The Dresden Dolls want to play dress up
by CARYN BROOKS

Ask Amanda Palmer and Brian Viglione, a.k.a. The Dresden Dolls, if they believe in fate and their mouths break out into big, gooey smiles that threaten to consume both faces whole.

"Oh, yeah!" Amanda exclaims. "Uh-huh!" Brian exclaims. "Yes, yes, yes, yes, yes," their eyes exclaim in unison.

You'd think these two were storefront palm readers rather than America's foremost (and perhaps only) purveyors of Brechtian Punk Cabaret, a mad dash of clanging piano, crashing drums and literary melodrama. But you can understand their homage to synchronicity as soon as they unveil the story of how The Dresden Dolls came to be.

The year was 2001. Amanda was a Boston boho with a penchant for piano and performance. To bring in extra cash, she'd dress up as a statue in public squares and gather donations.

Brian was newish to town. He was playing in a band, getting settled, and on Halloween night a buddy took him to a party at a loft. Amanda's loft. She was playing her music and he was hooked. But how to hook her?

There's a sense of peace that crosses Brian's face as he tells the story in a Manhattan tearoom. He's lying across Amanda's lap as if it were a baptismal pool. She's looking down at him like he's the father, son and the holy ghost.

"I had to be strategic," he says. See, other guys at this party wanted to play music with Amanda. They courted her. "I hung back on purpose," Brian says. These other guys were drunk and Brian let them talk themselves out.

When the moment was right, he approached and offered his services as a drummer. He made a date with Amanda and quickly faded again into the background. The evening of the rendezvous, Brian made a tofu dish and waited for Amanda to come over. And waited. And waited.

"I started to panic," he says. He jumped on his skateboard and rode to her house. Just as he arrived, she got out of a car. She had forgotten about the whole thing, but Brian wasn't offended. "I was just so relieved there she was," Brian says.

From the first moment that they played music together, Brian would never again be Cute Boy #4 From Party.

"I think fate dragged Brian over to my house that night, for sure," Amanda says. "We couldn't have met at a better time in our lives. It's amazing."

The twosome found that Brian could perfectly punctuate Amanda's roiling songs with a sensitivity that turned each performance into an unveiling of a whole new work. They started out playing at arts events rather than bars, and the band's hallmark became their deliciously magnetic freestyling and the dark comedy of their lyrics.
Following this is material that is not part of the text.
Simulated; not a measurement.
{"formula": "Dy2ZnS4", "space_group": "Pnma", "property": "point defect", "of": {"defect": "Zr on Dy's site", "site": ["Dy", "4a", 0, 0, 0]}, "method": {"name": "DD-RSH-CAM supercell at one k-point, with the atoms held where r²SCAN left them after a search in PBEsol, and corrected for its size", "program": "VASP 6.6.1, with our DFT code for the band gap and the permittivities, and pydefect 0.10.1 for the correction", "known_error": "Seventeen donors' levels were 0.19 eV from measured ones on average, but the six deeper than 0.1 eV were 0.4 off and the worst 1.7."}, "notes": ["Where Zr has a partly filled d or f shell, its levels are less sure, since its structures and spins come from semilocal functionals, and a hybrid too can misplace such a shell.", "Each charge's spin was chosen at a k-point that splits degenerate levels, and in PBEsol unless another came close there, so a higher one may be the true one. Only the nearest neighbours are listed, so longer bonds may be left out.", "The remaining notes are on the crystal's structure and ground state.", "Dy is calculated as trivalent, with its 4f electrons held in the core, so their moment and levels are left out. Its PAW file is pslibrary's, regenerated with an added f projector that was set by agreement with VASP.", "The gap in r²SCAN is usually too narrow, but the 4f levels that are left out, above all Pr's and Tb's, can really lie inside a wide gap, and make the real one narrower still."], "caution": "The crystal's structure or ground state is in some doubt; see the notes after the results.", "structure": {"cell": {"a": 13.49, "b": 7.879, "c": 6.301}, "sites": [["Dy", "4a", 0, 0, 0], ["Dy", "4c", 0.2336, 0.25, 0.4939], ["Zn", "4c", 0.4081, 0.25, 0.911], ["S", "4c", 0.069, 0.25, 0.7419], ["S", "4c", 0.4098, 0.25, 0.2731], ["S", "8d", 0.1681, 0.5154, 0.2454]], "relaxed_in": "r²SCAN", "starting_structure": "a calculated one from the Materials Project"}, "values": {"host_band_gap_eV": 3.85, "stable_charges": [1, 0, -1], "transition_levels": [{"charges": "+1/0", "above_valence_band_eV": 2.74, "below_conduction_band_eV": 1.11}, {"charges": "0/-1", "above_valence_band_eV": 3.57, "below_conduction_band_eV": 0.29}]}, "ground_state": {"method": "r²SCAN", "program": "our DFT code", "energy_above_hull_meV_per_atom": 19, "magnetic_order_without_4f_moments": "none"}, "notes_on_the_results": {"notes": ["Charges from +1 to −3 were calculated, in a supercell of 56 atoms whose images lie 10.1 Å apart. There, at one mean-value k-point, away from Γ, VASP relaxed 19 defect structures with PBEsol, and then, with r²SCAN, the best at each charge that the defect held. A relaxation stops, often at its first step in the second functional, once it is predicted to gain under 4 meV more in the first or 8 meV in the second, and that gain is counted. One that runs out of steps may have up to 50 meV left. The size correction (after Kumagai and Oba) uses a static permittivity of 12.2 to 14.8 by axis. Of two sites it is on the one that is lowest at a charge of +1, by 0.34 eV in PBEsol. Its other charges were started only there, and on another site its levels may differ.", "VASP then ran DD-RSH-CAM on four of the defect's structures and on the perfect cell, with the atoms held. Those are the states that were stable in r²SCAN or might become so, with any other spin that lay lowest in PBEsol but that neither of the two could hold, and the hybrid hasn't tested any other charge. The valence-band top is the perfect cell's highest level, moved by r²SCAN's step from its k-point to the true top, and the gap of 3.9 eV is DD-RSH-CAM's by our DFT code. The 4f electrons of Dy are held in the core, so any band edge, level or trapping that they would bring is left out. DD-RSH-CAM's share of exact exchange falls from 100% at short range to 18% at long range, which is the inverse of the crystal's electronic permittivity, and is half way between at 0.4 Å.", "As the Fermi level rises through the gap, the defect's charge goes from +1 to 0, then −1. (+1/0) lies 2.74 eV above the valence-band top and 1.11 eV below the conduction-band bottom. (0/−1) lies 3.57 eV above the valence-band top and 0.29 eV below the conduction-band bottom.", "Counting from the valence-band top, the study from r²SCAN's energies, in HSE06's gap of 3.3 eV, has (+1/0) at 2.40 eV; (0/−1) at 3.13 eV. That puts (+1/0) 0.92 eV and (0/−1) 0.19 eV below HSE06's conduction-band bottom.", "At a charge of +1, it has 6 S at 2.58 to 2.61 Å, where Dy had 6 S at 2.72 to 2.75 Å. At a charge of 0, with one unpaired electron and 81% of the atoms' spin on one Zr, it has 6 S at 2.65 Å, where Dy had 6 S at 2.72 to 2.75 Å. At a charge of −1, with two unpaired electrons and 71% of the atoms' spin on one Zr, it has 6 S at 2.68 to 2.71 Å, where Dy had 6 S at 2.72 to 2.75 Å.", "The remaining notes are on the crystal's structure and ground state.", "Learned potentials relaxed some other structures of this formula and put them higher, and DFT didn't calculate them, so one may still be lower."]}, "run_times": {"this_property": ["Our DFT code, r²SCAN DFPT permittivity and Born charges with their ground state (28 atoms, 24 k-points, 192-point k-mesh for the field's response in a reduced basis): 10 min on 16 vCPUs (Intel Xeon).", "Our DFT code, RPA@r²SCAN dielectric matrix at one q-point with its ground state (28 atoms, 2 k-points, 2,794 empty bands, 100 eV screening cutoff): 3.7 min on 16 vCPUs (AMD EPYC).", "Our DFT code, DD-RSH-CAM single point (28 atoms, 18 k-points): 2.8 min on 32 vCPUs (Intel Xeon).", "Our DFT code, r²SCAN single point (28 atoms, 18 k-points): 33 s on 4 vCPUs (Intel Xeon).", "Our DFT code, HSE06 single point (28 atoms, 18 k-points): 2.7 min on 32 vCPUs (Intel Xeon).", "Our DFT code, r²SCAN single point with band energies (28 atoms, 32 k-points, bands at 4 k-points): 10 s on 16 vCPUs (AMD EPYC).", "Our DFT code, r²SCAN DFPT Γ-point phonons, permittivity and Born charges with their ground state (28 atoms, 24 k-points, 192-point k-mesh for the field's response in a reduced basis): 13 min on 16 vCPUs (AMD EPYC).", "pydefect, finite-size charge corrections, 24 runs: 2 to 4 s each on 4 vCPUs, summing to 70 s.", "Its runs, timed or not, include those on the perfect crystal, and the semilocal search for the defect's structures."]}}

One night they performed at a burlesque event and decided to dress up for the occasion. He powdered his face and wore a bowler while she clapped on mime makeup and strapped on striped leggings and garters. They looked like survivors from a silent movie version of "A Clockwork Orange," which is to say that they looked interesting, very interesting.

Their signature costumes were born. Once they started dressing up at shows, their blooming fan base started dressing up, too.

"We invite the audience to enliven and enrich the theatrical element of the show," Amanda says. Brian adds, "One of the gains of having the audience participate is that you don't just increase the amount of spectacle to behold, you increase the feeling that it's a real collaborative effort. It unifies the audience with the band and the audience with each other."

Fate may have brought The Dresden Dolls together, but it's passion and talent that keeps them alive and prospering. The band released a record on Amanda's own label in 2003 and it sold well without any official promotion. That same year, The Dresden Dolls nabbed Boston's version of a battle of the bands, a prestigious honor that usually goes to a group with at least one guitar player.

They toured the world, picking up an active fan brigade that likes to participate at a high level on the group's online message board. Now they've signed to the well-established Roadrunner Records, increasing their exposure and helping them get play on alternative rock radio.

The Dresden Dolls' near future includes recording a second album, touring the major festival circuit and enticing you to break out that post-apocalyptic flower girl/boy outfit you've been dying to wear. Are you ready?